It’s been a rough few years…

As we close out 2024, I’m sitting here in my office, trying to put down what I’m feeling just so I can get a handle on my emotions.

It’s 2 a.m. – my usual writing time, and my entire body is filled with so much immeasurable…sadness.

The holidays officially ended tonight and a new year has begun ( in the time zone I live in, anyway), and as I look back on 2024 and the few years prior to it, I can’t help but simply cry.

Most of the emotion is coming from the fact that I miss my mother. Horribly. With each holiday that goes by, Mother’s Day, Christmas, Easter, and her favorite St. Patrick’s day, sadness consumes my soul and squeezes until I am choking, literally, with tears.

She missed out on so much that has happened since she passed away, suddenly, in 2022. Watching her great-grandson mature into an amazing boy. The birth of her great-granddaughter, whom she would have adored; the rising success of my writing career; just the simple day-to-day stuff she loved, like watching Entertainment Tonight and commenting on the lifestyles of all the celebrities. This may sound a bit shallow, but she got such a kick out of hearing of all their foibles and flubs. She used to say, “All that money and fame, and they’re as screwed up as the rest of us.”

Truer words…

My mother, although plagued with mental health issues, always found a way to find little bits of happiness where she could. It could be something small like having an unexpected lottery ticket win – never more than a few dollars, but it made her week; Or it could be something major, like being able to cook again after her two broken hips relegated her to a wheelchair for most of her day.

These past 2.5 years have been really tough on me without her. I never leaned on her, emotionally, for anything because of her fragile mental status, but just knowing she was “there” was, in some way, a small comfort when the darkness invaded my psyche and needed to be shown the door. I knew if I called her and told her I was having trouble, she would have talked my ear off about anything and everything just to try and get me to laugh and pull out of my funk.

God, I miss that.

I miss her.

I miss her.

She would have had some rich comments about the political upheaval in this country right now and its impending implosion, let me tell you. She would have been very vocal about how much she despised the incoming leadership. A lifelong Republican, she’d never voted for a Democrat until Joe Biden. At 84, she changed her political party because she knew hate was wrong and people were more important than billionaires getting richer.

Who says you stop learning and growing at some point in your life?

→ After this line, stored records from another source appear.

## P substituting for Ni at the Σ3 (111)[1-10] symmetric tilt grain boundary in CsCl-type NiAl, one solute atom per 0.57 nm²
RPBE results
remark: not checked against measurements
change in Griffith work of interfacial separation per solute atom (Rice-Wang, negative if embrittling), solute at the energetically preferred site on either fracture surface: -1.93 eV

## the gas-phase dissociative electron attachment e⁻ + SeMe → Se⁻ + CH3
CCSD(T)//ωB97X-D3(BJ) results
remark: not checked against measurements
reaction threshold energy from thermochemistry at 0 K: 0.66 eV

## one added water molecule (whole or as two hydroxyls) in amorphous In-Ga-Zn oxide (In:Ga:Zn = 10:1:1), at a site beside a void where it rests at charge 0 as two hydroxyls, with O bonded to Zn at 2.11 Å, In at 2.16 Å, In at 2.26 Å, and O bonded to Zn at 2.10 Å, In at 2.14 Å, In at 2.39 Å
r2SCAN results
remark: a learned potential made the glass; not checked against measurements, and a related check on crystals missed; one site in one model; includes a lasting rearrangement of the glass
E(2 OH) − E(intact molecule): -1.04 eV

## TiC (Fm-3m), interstitial Zn
optB86b-vdW on r²SCAN geometries results
remark: not checked against measurements; it pushes an atom of C off its site
dissolution energy of Zn, referenced to bulk Zn: 5.82 eV

## fluorine-modified NiSi(010) (initially bare, 14.2 adsorbed F/nm², Pnma indexing with b as the smallest lattice constant), removal of one surface atom as NiF2(g), periodic surface cell, 1.13 nm² in area
r²SCAN+rVV10 results
remark: not checked against measurements; a rebuilt layer, which a real surface needn't reach; an upper bound; the starting surface has a lower form
ΔE$_{removal}$ at the most favorable site found, with any ligands drawn from the surface: 5.76 eV

## 2×1-reconstructed Si(001) with rebonded SB steps, otherwise H-terminated, reaction Si3H8(g) → SiH(SiH3)2* + H* (dissociative adsorption) at two neighbouring rebonded atoms at a step's foot (bare Si and bare Si), slab model with a 4.73 nm² lateral cell
rev-vdW-DF2//r²SCAN+rVV10 results
remark: not checked against measurements
adsorption energy before reaction (negative if bound): -0.81 eV
E$_{rxn}$ (product vs. separated reactants): -2.78 eV

## ferroelectric orthorhombic HfO$_{2}$, point defect C$_{\mathrm{O}}$, lattice site of multiplicity 4 and Wyckoff letter a, bonded to 4 Hf and 3 O, bond lengths averaging 2.33 Å
HSE06 results
no-phonon line energy for hole trapping by the defect in charge state -2: 3.09 eV
relaxation energy for hole capture in charge state -2: 1.12 eV
mean phonon energy of the q → q + 1 hole-capture transition with q = -2: 56 meV
S (Huang–Rhys, lower bound) for h⁺ capture at q = -2: 20.2
ΔE$_{b}$ (classical, nonradiative hole capture, q = -2): 0.86 eV
PL peak position for radiative hole capture by the -2 charge state: 1.96 eV

## β-ZrF4(100) with one added ZrF4 unit, added Zr atom (originally bonded to 6 F) carrying 2 CH3 (the surface has 2 F fewer), 1.54 nm² cell
r²SCAN+rVV10 results
atoms-in-molecules (AIM) Bader charge of Zr: 2.52 e
summed ligand Bader charge: -0.90 e
displacement of the Zr atom toward the vacuum: -0.28 Å
shortest Zr-surface bond distance, d$_{min}$: 2.14 Å
CN of Zr to the surface (remaining bonds, excluding ligands): 5

## sinoite (Si$_{2}$N$_{2}$O), point defect V$_{\mathrm{O}}$, charge -2, atom: O with 2 Si at 1.63 to 1.67 Å, 3.6 Å from the defect
r2SCAN results
remark: the vacancy's electrons may be shared out unevenly
ground-state q$_{Bader}$(O): -1.66 e
change in O Bader charge relative to the perfect crystal: -0.02 e

## gaseous SnH(NMe2)2, name: bis(dimethylamido)hydridotin
ωB97M-V//ωB97X-D3(BJ) results
Sn-centred 5p character of the orbital holding the additional electron in the structurally relaxed anion: 35 %
N-centred 2p character of the orbital holding the additional electron in the structurally relaxed anion: 33 %
Sn-centred 5s character of the orbital holding the additional electron in the structurally relaxed anion: 15 %
H-centred 1s character of the orbital holding the additional electron in the structurally relaxed anion: 13 %
rms radius of the anion orbital holding the extra electron after geometry relaxation: 2.2 Å

## Br⁻ + HfBr$_{2}$⁺ ion-pair channel of gas-phase HfBr$_{3}$ under electron impact
PBE0-D3(BJ)//ωB97X-D3(BJ) results
remark: not checked against measurements
reaction threshold energy from thermochemistry at 0 K: 8.59 eV

## a shorted capacitor of tetragonal (P4mm) PbTiO3 (001) between Pt(001) electrodes, 17 cation planes thick, ending in TiO2, fcc Pt strained to fit the film, abrupt single-domain model, planes counted from the interface that the polarization points away from
r²SCAN+rVV10 results
remark: not checked against measurements
LDOS at E$_{F}$ (cation plane 7): 2.8e-06 per eV per cation
LDOS at E$_{F}$ (cation plane 8): 1.4e-07 per eV per cation
LDOS at E$_{F}$ (cation plane 9): 3.4e-06 per eV per cation
LDOS at E$_{F}$ (cation plane 10): 8.8e-07 per eV per cation
LDOS at E$_{F}$ (cation plane 11): 5.1e-05 per eV per cation
LDOS at E$_{F}$ (cation plane 12): 1.4e-05 per eV per cation

## OH- and NH-terminated β-Si$_{3}$N$_{4}$(0001) (6.0 OH/nm², 6.0 NH/nm²), reaction OH* + Hacac → acac* + H2O (Hacac = acetylacetone (enol)), 1.50 nm² of surface per supercell
r²SCAN+rVV10 results
remark: the slab has a lower form
d$_{TS}$(H–O) of the bond formed in the reaction: 0.98 Å
d$_{TS}$(Si–O) of the bond formed in the reaction: 1.87 Å
O–H separation at the saddle point for the bond that breaks: 1.79 Å
Si–O separation at the saddle point for the bond that breaks: 1.81 Å
lower bound for the imaginary normal-mode frequency of the first-order saddle point: 149 cm⁻¹
ΔZPE‡ relative to the separated reactants: 0.00 eV

## 4H-SiC (P63mc), Fe on Si's site, 4H polytype, hexagonal (h) Si site, charge -1, 5 unpaired electrons, no free-carrier scattering, 1e20 defects/cm³, 300 K, relaxation-time approximation
r²SCAN + T-matrix and Boltzmann transport results
remark: this method missed its lab check on dopants that give free carriers; the defect's scattering is probably a little low; leaves out scattering by the defect's spin or reorientation
50% accumulation frequency of the lattice thermal conductivity: 3.1 THz
phonon mean-free-path threshold below which 50% of heat conduction occurs: 1300 nm

## gas-phase formation of Nb(SiH$_{3}$)F$_{4}$ and HF from NbF$_{5}$ and SiH$_{4}$ by silylation
CCSD(T)//ωB97X-D3(BJ) results
remark: not checked against measurements
Δ$_{r}$H(298 K): 154.2 kJ mol⁻¹

## substitutional La_Hf in a TiN(111)/o-Hf$_{0.5}$Zr$_{0.5}$O$_{2}$/TiN(111) stack, in Hf$_{0.5}$Zr$_{0.5}$O$_{2}$ (orthorhombic), d = 7.7 Å from the electrode surface plane at interface 2, site coordinated to 7 O, 6.3×10¹³ defects per cm²
HSE06 results
remark: one site in one model; run without spin
electrons donated by the defect to the electrode (Bader): 0.00
nearest-neighbor distance of the La atom, to O: 2.26 Å
atoms-in-molecules (AIM) net charge on the lanthanum atom: 2.19 e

I am positive if she had lived, my stepfather wouldn’t have gone down hill, mentally, as fast as he did after her death. 2.5 years, 4 major surgeries, and leaping dementia later, he asked me just the other day, “Where is your mother?” I replied calmly, “In Heaven.” He didn’t seem to know how to respond to that. Then, he shook his head and asked me something about his shoes.

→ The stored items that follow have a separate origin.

Computed values

| formula | symmetry | case | functional | result | observed |
|---|---|---|---|---|---|
| SrAl2S4 | I422 | ε_biax = -0.8% in the (110) plane | r2SCAN | lowest optical phonon at the zone centre (negative if imaginary) 63.19 cm⁻¹; mean electronic relative permittivity 4.252; long-wavelength refractive index (mean over directions) 2.062 | - |
| Mg2Si | Fm-3m | +1% biaxial strain in the (001) plane | r2SCAN | calculated smallest direct gap 2.373 eV | unstrained Mg2Si (antifluorite, Fm-3m): smallest direct gap = 2.27 eV (E0 transition at k = 0, tentative assignment, electroreflectance) |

Calculated properties

Q: What does PET-OMat-S (machine-learned potential) give for AgLiCuS2 [I-4m2]?
A: The volume is 16.6 Å³/atom.

Q: What does GGA-PBEsol give for Ta2O5 [Pmmn] (+1.5% biaxial strain in the (001) plane)?
A: The mean electron mass is 0.41 m_e.

In the lab, InSb (F-43m) shows a shear modulus of 22.1 GPa (isotropic average of measured elastic constants). In the lab, InSb (zincblende, F-43m) shows a Young's modulus of 61.9 GPa (isotropic polycrystal average).
Task: estimate the PET-MAD-S 1.6+D3(BJ) (machine-learned potential) result for wurtzite InSb.
Answer: shear modulus (Hill average) 20.35 GPa, Young's modulus (Hill average) 53.08 GPa, elastic constant C11 75.10 GPa, elastic constant C12 34.39 GPa, elastic constant C13 24.86 GPa and elastic constant C33 88.76 GPa

Task: estimate the MS2 result for cubic PbRbI₃ [Pm-3m, no. 221].
Answer: mean electron mass 0.16 m_e

In experiments on unstrained Ge3Bi2Te6 (R3m), the density is 7.15 g/cm³ (directly measured density). In experiments on unstrained Ge3Bi2Te6 (R3m), a = 4.273 Å (powder X-ray diffraction).
Q: What does rev-vdW-DF2 give for Ge3Bi2Te6 [R3m] (-0.8% biaxial strain in the (0001) plane)?
A: The lattice constant a is 4.243 Å, the lattice constant c is 64.48 Å, the density is 6.943 g/cm³, the mean distance to the nearest neighbour is 2.955 Å, the shortest distance from Te to its first shell of neighbours is 2.830 Å and the longest distance from Te to its first shell of neighbours is 3.267 Å.

Q: What does GGA-PBE give for Zn₃SeTe₂ [Imm2, no. 44] (remark: doubtful: it includes the strain energy of another functional's geometry)?
A: The energy of formation is -0.61 eV/atom.

Measurements on Co0.5Mn0.5B (alloy, Pnma) find a saturation moment per atom of 0.4245 μB (VSM).
Q: What does WC give for CoMnB₂ [Pmn2₁, no. 31]?
A: The net moment is 0.49 μB/atom.

Task: estimate the PET-OMAD-S (machine-learned potential) result for Hf₃N₂S₃ [P-62m, no. 189].
Answer: lowest optical phonon at the zone centre (negative if imaginary) -161.6 cm⁻¹

Task: estimate the PET-MAD-S 1.6 (machine-learned potential) result for La2PdCuSb4 [P-4m2] (-1.5% biaxial strain in the (001) plane).
Answer: volume 25.0 Å³/atom

Task: estimate the SevenNet-0 (machine-learned potential) result for CuCoSbP [P3m1, no. 156].
Answer: energy of formation -0.18 eV/atom

Q: What does r²SCAN give for HfZr3S8 [Pmmm] (remark: doubtful: it includes the strain energy of another functional's geometry)?
A: The energy of formation is -1.50 eV/atom.

Task: estimate the PET-OMat-S (machine-learned potential) result for PbMnCa [P4/nmm, no. 129] (remark: not the ground state).
Answer: elastic constant C44 24.98 GPa, Poisson's ratio (Hill average) 0.254, longitudinal speed of sound in a polycrystal 3.376 km/s, transverse speed of sound in a polycrystal 1.938 km/s and elastic Debye temperature 215.7 K

Task: estimate the GGA-PBE result for FeCoB2 [Amm2] (+4.5% shear strain between [001] and [100]).
Answer: mean distance to the nearest neighbour 1.955 Å, shortest distance from B to its first shell of neighbours 1.812 Å and longest distance from B to its first shell of neighbours 1.861 Å

Q: What does r2SCAN+rVV10 give for Fe₂SeTe [P4mm, no. 99] ((001) in-plane biaxial strain of -3.6%)?
A: The net moment is 1.17 μB/atom.

Measurements on WO3 (P21/c) find a volume of 13.24 Å³/atom (diffraction).
Q: What does GGA-PBE give for ReO3-type WO₃?
A: The volume is 14.0 Å³/atom.

Q: What does PBE+D3(BJ) give for W₃TaS₂Se₆ [Pm, no. 6]?
A: The shortest distance from S to its first shell of neighbours is 2.425 Å and the longest distance from S to its first shell of neighbours is 2.426 Å.

Task: estimate the GGA-PBEsol result for Li₂Na₂OSe [R3m, no. 160].
Answer: volume 16.5 Å³/atom

Q: What does GGA-PBE give for alpha-WC?
A: The lowest optical phonon at the zone centre (negative if imaginary) is 565.0 cm⁻¹.

Q: What does PET-OMat-S (machine-learned potential) give for TaWMo2N4 [P3m1]?
A: The shear modulus (Hill average) is 207.8 GPa, the Young's modulus (Hill average) is 519.8 GPa, the elastic constant C11 is 602.1 GPa, the elastic constant C12 is 244.7 GPa, the elastic constant C13 is 179.1 GPa and the elastic constant C33 is 716.7 GPa.

Task: estimate the GGA-PBE result for Mg₅S₂Se₂Te [R3m, no. 160].
Answer: hole mass (harmonic mean over directions) 0.491 m_e

Q: What does GGA-PBE give for Mn₇NaO₇F [P3m1, no. 156] (uniaxial strain ∥ [0001]: +0.8%) (remark: not the ground state)?
A: The mean transverse strain is -0.272 %.

Q: What does GGA-PBEsol give for GeSb₂Te₄ [I-4m2, no. 119] (P = 2 GPa)?
A: The volume is 29.5 Å³/atom.

Task: estimate the SevenNet-0 (machine-learned potential) result for TiSnBa₂O₆ [Fm-3m, no. 225].
Answer: energy relative to the P4mm structure 3.30 meV/atom

Q: What does CHGNet 0.3.0 (machine-learned potential) give for Cd₄YPO₄ [P4/mmm, no. 123] ((001) in-plane biaxial strain of +0.8%)?
A: The volume is 16.9 Å³/atom.

Q: What does vdW-DF-cx give for LiZnNbO4 [P4122] (+0.8% uniaxial strain along [001])?
A: The mean electron mass is 0.92 m_e.

Task: estimate the GGA-PBE result for Ga₄InP₄Sb [R3m, no. 160].
Answer: calculated band gap 0.00 eV

Q: What does GGA-PBEsol give for ZrLu [Cm, no. 8] (uniaxial strain ∥ [010]: -1.6%)?
A: The volume is 24.4 Å³/atom.

Task: estimate the MACE-MPA-0+D3(BJ) (machine-learned potential) result for GaIn₃P₃As [Imm2, no. 44] (Imm2 chemical order, 42% hetero-pairs).
Answer: volume 25.1 Å³/atom

Task: estimate the GGA-PBE result for ZrCd2 [I4/mmm] (-3% biaxial strain in the (001) plane).
Answer: volume 21.4 Å³/atom

Q: What does GGA-PBEsol give for ZnBeS₂ [R3m, no. 160] ((0001) in-plane biaxial strain of +1%) (remark: without LO-TO splitting)?
A: The top optical phonon is 572 cm-1.

Q: What does GGA-PBE give for Al₂Co₁₃Er₃ [R-3m, no. 166]?
A: The volume is 13.7 Å³/atom.

Q: What does GGA-PBE give for Ag₃LiCl₄ [C2/m, no. 12]?
A: The mean distance from the Cl site to its 6 nearest neighbours is 2.761 Å.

This was the man who cared for her after her first two broken hip surgeries. The one who got the mail every day, heated the food I’d made for them, did their laundry. Despite their tumultuous early years, their later ones were filled with a calm respect, mutual devotion and love.

When I say my prayers every night, I add one to my mother to please call her beloved husband home to her, because I know he is suffering and missing her so much, even though he can’t verbalize that.

Do you ever wonder if life simply happens, circumstances occur and you respond to them just in that moment? Or do you believe, like I do now, that our lives are predestined and predetermined? I ask that because when my mother was still alive and had just gone into the nursing home to be with my stepfather, one day, out of the blue, she said to me, “Promise me you won’t forget about Jack when I’m gone.” I waved a hand at her and said, as a joke, “You’re gonna outlive him, so don’t worry.”

One week later she was dead.

Ever since that day, I’ve wondered if somehow, she…knew. If she’d made the decision to be admitted to the nursing home because she had a feeling, an inkling, a fleeting thought that this would be her…end. She could die with the knowledge and comfort of knowing her beloved husband would be cared for and I wouldn’t forget about him.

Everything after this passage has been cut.